TEXT UNDER STUDY:
--- --- ---
Seasonally adjusted annualized building permits for single-family homes fell 5.5% from April to May to 1.048 million homes, while single-family starts dropped 9.2% to 1.051 million, according to the U.S. Census Bureau. Both data series are down from last year as well, with permits down 7.9% from last May and starts down 5.3%

Multifamily construction, which had been taking up the slack for residential demand in recent years, is beginning to show signs of cooling off also. Annualized multifamily permitting in May was down 10.0% to 592,000 units, while multifamily starts came down from a recent peak of more than 640,000 units to 469,000 units, a 26.8% drop for the month. Compared to last year, multifamily permitting is up 19.8% and starts are slightly down by 3.3%.

Together, total residential permitting (including the small 2-to-4-unit plex data) is down 7.0% in May to 1.695 million units and total starts are down 14.4% from April to 1.549 million units. However, total permits are about even with last year’s pace while total starts are down 3.5% annually. Construction delays are piling up, as the number of units permitted but not started has risen 14.1% from last year, with the biggest increase in the multifamily sector (up 29.6% to 127,000 units).

The sudden and sharp increase in 30-year mortgage rates from around 3% at the end of 2021 to close to 6% now may seem like a housing catastrophe, and for some potential homebuyers it is, but in the longer-term scheme of things, we are not even back to the level mortgage rates were hovering at during the peak years of the housing bubble build up in the mid-2000s. The old adage “people have to live somewhere” is still true, and as single-family homeownership has faltered lately, multifamily living is still an attractive alternative.
--- --- ---
HOW TO COMPLETE THIS TASK:
According to the text on residential construction, to what annualized number of homes did seasonally adjusted single-family building permits fall in May?

SUPPLIED MATERIAL:
--- --- ---
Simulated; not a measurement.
{"material": "amorphous Lu₀.₉Ti₀.₁O₁.₅₅ on GaN", "family": "amorphous insulators on GaN and silicon carbide", "design": {"channel": "GaN", "host": "Lu", "guest": "Ti", "share": 0.1, "nitrogen": 0}, "what": "one periodic stack of amorphous Lu₀.₉Ti₀.₁O₁.₅₅ and GaN(0001), with two interfaces", "formula": "Ga120Lu36Ti4H18N120O71", "method": "Quenched from the melt with the learned potential PET-MAD, and partly relaxed in r²SCAN with the channel's inner planes held. The barriers use this stack's line-up, HSE06 edges for the channel, and dielectric-dependent PBE0 edges for the vibrating glass. The channel is two mirrored halves, whose backs are capped with hydrogen and face each other across a gap.", "check_against_measurements": {"summary": "Barriers for holes were compared with 18 photoemission values from three groups, mostly of simple oxides on GaN. A change of insulator within one group's values was 0.63 eV off, against 1.03 eV for predicting no change, but among the metal oxides alone it was hardly better than predicting no change. Barriers for electrons failed the same check (1.6 eV off, no better than no change), and oxynitrides, the interface's own dipole and the other properties are unchecked.", "properties": {"barrier for holes": {"bar": "missed, with an error in a change of 0.63 eV, where 0.5 was allowed and predicting no change gives 1.03", "least_change_taken_as_resolved": "0.65 eV"}}, "failed": {"barrier for electrons": "an error in a change of 1.63 eV, against a bar of 0.50 and 1.60 for predicting no change"}}, "known_limit": "Against 12 measured cases on GaN and SiC, ten of this method's conduction edges were within about 0.8 eV, as often high as low. MgO's was about 3 eV too low, and that of an oxide of Al and Ti 1.5 eV too high. So a change in the barrier for electrons between insulators was no better than predicting none.", "caveats": ["By our own rule, a cell is partly crystallised if its cations' strongest Bragg peak is over half a perfect crystal's. Glassy ones have 0.15 to 0.4 of it, and some lie between.", "The hybrid's gaps of these glasses can miss those of real films by about 2 eV either way. Silica's is 9.9 eV against a measured 8.9 (Afanas'ev and Stesmans, 2000), and MgO's barriers on GaN are 2.3 eV for holes and 0.1 for electrons, against a measured 1.2 and 2.8 (Supardan and colleagues, 2019)."], "quench_ps": 13.8, "partly_crystallised": false, "strongest_bragg_peak_of_the_cations": 0.374, "barriers_ev": {"electrons": 1.429, "holes": 1.079}, "r2scan_gap_at_one_k_point_ev": 2.373, "largest_force_left_ev_angstrom": 0.055, "structure_from_learned_potential": {"lattice_angstrom": [[9.567, 5.524, 0.0], [-9.567, 5.524, 0.0], [0.0, 0.0, 44.992]], "sites_fractional": [["Ga", 0.9918, 0.4965, 0.6237], ["Ga", 0.1659, 0.8339, 0.6247], ["Ga", 0.9924, 0.9997, 0.6239], ["Ga", 0.1611, 0.3357, 0.6232], ["Ga", 0.3297, 0.669, 0.6236], ["Ga", 0.3271, 0.166, 0.6245], ["Ga", 0.4921, 0.4992, 0.622], ["Ga", 0.6606, 0.8334, 0.6245], ["Ga", 0.5007, 0.0066, 0.6265], ["Ga", 0.656, 0.3355, 0.6226], ["Ga", 0.8289, 0.6664, 0.6148], ["Ga", 0.8298, 0.1651, 0.6215], ["N", 0.1602, 0.6653, 0.61], ["N", 0.3311, 0.0016, 0.61], ["N", 0.1602, 0.1655, 0.61], ["N", 0.3278, 0.5025, 0.6087], ["N", 0.4965, 0.8367, 0.6101], ["N", 0.4905, 0.332, 0.6085], ["N", 0.6616, 0.6664, 0.6086], ["N", 0.827, 0.9958, 0.6089], ["N", 0.6636, 0.1712, 0.6095], ["N", 0.8269, 0.4987, 0.6084], ["N", 0.9979, 0.8345, 0.6099], ["N", 0.9944, 0.3336, 0.608], ["Ga", 0.1661, 0.6665, 0.5663], ["Ga", 0.3341, 0.0008, 0.5666], ["Ga", 0.1665, 0.167, 0.5663], ["Ga", 0.3319, 0.5003, 0.5656], ["Ga", 0.4994, 0.8344, 0.5665], ["Ga", 0.4984, 0.3325, 0.5655], ["Ga", 0.664, 0.6669, 0.5647], ["Ga", 0.8325, 0.9992, 0.5657], ["Ga", 0.6656, 0.1664, 0.5661], ["Ga", 0.8329, 0.4976, 0.5647], ["Ga", 0.0025, 0.8358, 0.5652], ["Ga", 0.9996, 0.3334, 0.5654], ["N", 0.0, 0.5, 0.5517], ["N", 0.1667, 0.8333, 0.5517], ["N", 0.0, 0.0, 0.5517], ["N", 0.1667, 0.3333, 0.5517], ["N", 0.3333, 0.6667, 0.5517], ["N", 0.3333, 0.1667, 0.5517], ["N", 0.5, 0.5, 0.5517], ["N", 0.6667, 0.8333, 0.5517], ["N", 0.5, 0.0, 0.5517], ["N", 0.6667, 0.3333, 0.5517], ["N", 0.8333,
--- --- ---
RESULT:
1.048 million homes